While acknowledging many might agree with that sentiment, Morrison said that it is not necessarily true. As one who has graded the bar exam, Morrison said he has seen test answers that would convince him not to ever hire certain applicants as lawyers. Identifying those people is the entire purpose of the exam because the average person in need of legal services may be unable to tell a good lawyer from an incompetent one, he explained.
“This is our opportunity to protect the public,” Morrison said.
Graduates from Wisconsin’s ABA-accredited schools do not raise these same concerns because the Wisconsin Supreme Court has considerably more familiarity with them. For example, the court specifies elective and mandatory courses at those schools through SCR 40.03. Further, faculty representatives from the Wisconsin law schools are required to sit on the Board of Bar Examiners, Morrison said.
Petitioners criticized the bar exam for imposing “a substantial financial, time, pressure, family, and employment disadvantage burden” on out-of-state law school graduates.
But Morrison said that while studying for the bar exam can be very challenging, it is the only time in most legal careers to synthesize the areas of law ranging from torts to tax into a working knowledge. Morrison explained this exercise has a practical purpose because lawyers receive a general law license, creating the consumer’s expectation of a certain level of competency across all areas of a general legal education.
The petition and the lawsuit
Plaintiffs in the class action lawsuit challenging the constitutionality of the diploma privilege filed a brief this month in the U. S. District Court for the Western District of Wisconsin.
In their brief, the plaintiffs ask for summary judgment on the question of whether Wisconsin discriminates against interstate commerce when it requires an examination of graduates from out-of-state law schools in subject areas not particular to Wisconsin law. That is, the plaintiffs contest the rationale for administering only to them the Multistate Bar Examination (MBE), which tests areas of federal and common law.
In his memorandum supporting the petition, Levine picks up this line of argument.
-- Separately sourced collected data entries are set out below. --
Computed values

Tersoff (force field) gives ordered Ge₀.₇Si₀.₃ [R3m, #160] (+3% uniaxial strain along [0001]) a ΔE vs. the undeformed cell of 9.541 meV per atom and a σ_uniaxial (tensile > 0) of 4.599 GPa.
DFT-PBE gives Ti₃Pt₃Ge₂Si [I-4m2, #119] (+3% biaxial strain in the (001) plane) an electron effective mass m* of 0.50 m0.
PET-MAD-S 1.6+D3(BJ) (machine-learned potential) gives WSSe [P-3m1, #164] (+1% biaxial strain in the (0001) plane) a ΔE vs. the undeformed cell of 3.305 meV per atom and a half-trace of the in-plane stress tensor (compression negative) of 2.716 GPa.
DFT-HSE06 predicts that Sr₂TiSnO₆ [I4/m, #87] (at 6 GPa) has a calculated smallest valence-to-conduction band gap at the same k-point of 4.775 eV.
DFT-PBEsol gives cubic BaCl2 [Fm-3m] (+0.5% uniaxial strain along [001]) a static k value of 7.5. Experimentally, unstrained BaCl2 (Pnma) has a static permittivity of 11.4 (293 K, anhydrous, at 60 MHz).
DFT-PBEsol gives Al₂Ga₂SbBi₃ [Pm, #6] an average nearest-neighbor distance at the 12-coordinate Al site of 3.411 Å.
DFT-PBEsol predicts that ZnInGaTe₄ [C2, #5] (+1.5% biaxial strain in the (001) plane) has an orientationally averaged effective hole mass (harmonic average) of 0.175 m0, a ΔE vs. the undeformed cell of 2.939 meV per atom and a half-trace of the in-plane stress tensor (compression negative) of 1.036 GPa.
SCAN predicts that lanthanum yttriate [P3m1, #156] has an enthalpy of formation of -3.84 eV atom⁻¹.
DFT-PBEsol predicts that wurtzite CdSe [P63mc] (-1.6% biaxial strain in the (11-20) plane) has a volume of 27.9 A^3/atom. Experiment gives unstrained CdSe (P63mc) a volume of 28.05 Å³/atom (diffraction).
DFT (LDA) predicts that Co2ZrSi2 [I4/mmm] (-0.75% uniaxial strain along [110]) has a frequency of the lowest Γ-point optical mode (negative values denote imaginary frequencies) of 176.3 cm-1.
PBE+D3(BJ) gives SbScSeTe₂ [R3m, #160] (remark: doubtful) an electronic density of states near the Fermi level (within about 0.2 eV) of 0.021 states/eV per atom.
DFT (LDA) gives a two-dimensional crystal of GeBiSbS₄ (+1% biaxial strain in its plane) (remark: doubtful) an ionization potential (IP) of 5.78 eV.
DFT-PBE gives Sn₅Ge [Cm, #8] (+1.2% biaxial strain in the (010) plane) a calculated band gap Eg of 0.00 eV.
SevenNet-l3i5 (machine-learned potential) gives Au₄GaPb [R3, #146] (at 6 GPa) a volume of 19.5 A^3/atom.
DFT-PBEsol gives Cs₂AgGaCl₆ [P4/mmm, #123] an enthalpy of formation of -1.37 eV atom⁻¹.
DFT-r2SCAN gives tantalum dioxide fluoride [P4/mmm, #123] a volume of 15.2 A^3/atom.
DFT-PBE predicts that FeB-type hafnium monosilicide [Pnma, #62] (-0.5% uniaxial strain along [100]) has a unit-cell edge length a of 6.863 Å, a cell length b of 3.800 Å, a c-axis length of 5.249 Å, a density ρ of 10.02 g/cm3, a ⟨dNN⟩ of 2.592 Å and a min. Hf–1NN distance of 2.710 Å. Experimentally, HfSi (Pnma) has a = 6.889, b = 3.772, c = 5.223 Å (diffraction, on the paper's own axes). Experimentally, unstrained HfSi (FeB type, Pnma) has a density of 10.27 g/cm³.
DFT-PBE predicts that CoNiGeSi [P2₁, #4] (-0.5% biaxial strain in the (100) plane) has a unit-cell edge length a of 4.588 Å, a cell length b of 4.566 Å, a c-axis length of 4.562 Å, a density ρ of 7.589 g/cm3, a ⟨dNN⟩ of 2.357 Å and a min. Ge–1NN distance of 2.408 Å.
DFT-PBE predicts that a two-dimensional crystal of nickelous chloride has an ionization potential (IP) of 6.64 eV.
DFT-r2SCAN predicts that ordered LuSe₀.₇₅S₀.₂₅ [Pm-3m, #221] has a calculated band gap Eg of 0.00 eV.
DFT-PBEsol gives BaSrF₂Br₂ [R-3m, #166] an electron effective mass m* of 0.88 m0.
revPBE predicts that GeSn₂N₄ [I-42d, #122] (at 16 GPa) has a calculated smallest valence-to-conduction band gap at the same k-point of 1.494 eV.
DFT-PBEsol predicts that ordered Sn₀.₅Si₀.₅O₂ [Cmmm, #65] has a calculated smallest valence-to-conduction band gap at the same k-point of 2.342 eV.
MACE-MPA-0 (machine-learned potential) predicts that HgMnS₂ [P3m1, #156] (remark: not the ground state) has an enthalpy of formation of -0.34 eV atom⁻¹.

Asserting that no justification exists for exempting Wisconsin graduates from the examination requirement, Levine notes that ABA-approved law schools located outside Wisconsin “teach the same federal law course and courses based on uniform laws as do Marquette and UW” and that “UW Law School does not emphasize particular Wisconsin law in its courses, which are taught from national casebooks and materials.”
“All ABA-approved law schools teach all aspects of an area of law – not merely the law of the state in which they are located,” Levine wrote.
The petition puts a finer point on the lawsuit as well. Within the class of out-of-state law school graduates claiming discriminatory treatment on account of the diploma privilege, the petition identifies a subgroup. “The limitation of the diploma privilege to graduates of Wisconsin law schools discriminates against Wisconsin residents who may be unable to enroll in law schools located in Wisconsin because of those schools’ admission policies unrelated to academic performance, because of capacity limitations, or for other reasons,” the petition states.
Levine analogizes the discriminatory effect of the diploma privilege to the time when only UW – not Marquette – benefited from the diploma privilege. “In 1983, Marquette University Law School celebrated the 50th anniversary of its achieving equality with the UW Law School in bar admission requirements,” Levine wrote. “Now graduates of ABA-approved law schools located outside Wisconsin seek elimination of the last vestiges of discrimination in Wisconsin bar admission by requesting that the diploma privilege requirements for bar admission be extended to them.”
Alex De Grand is the legal writer for the State Bar of Wisconsin.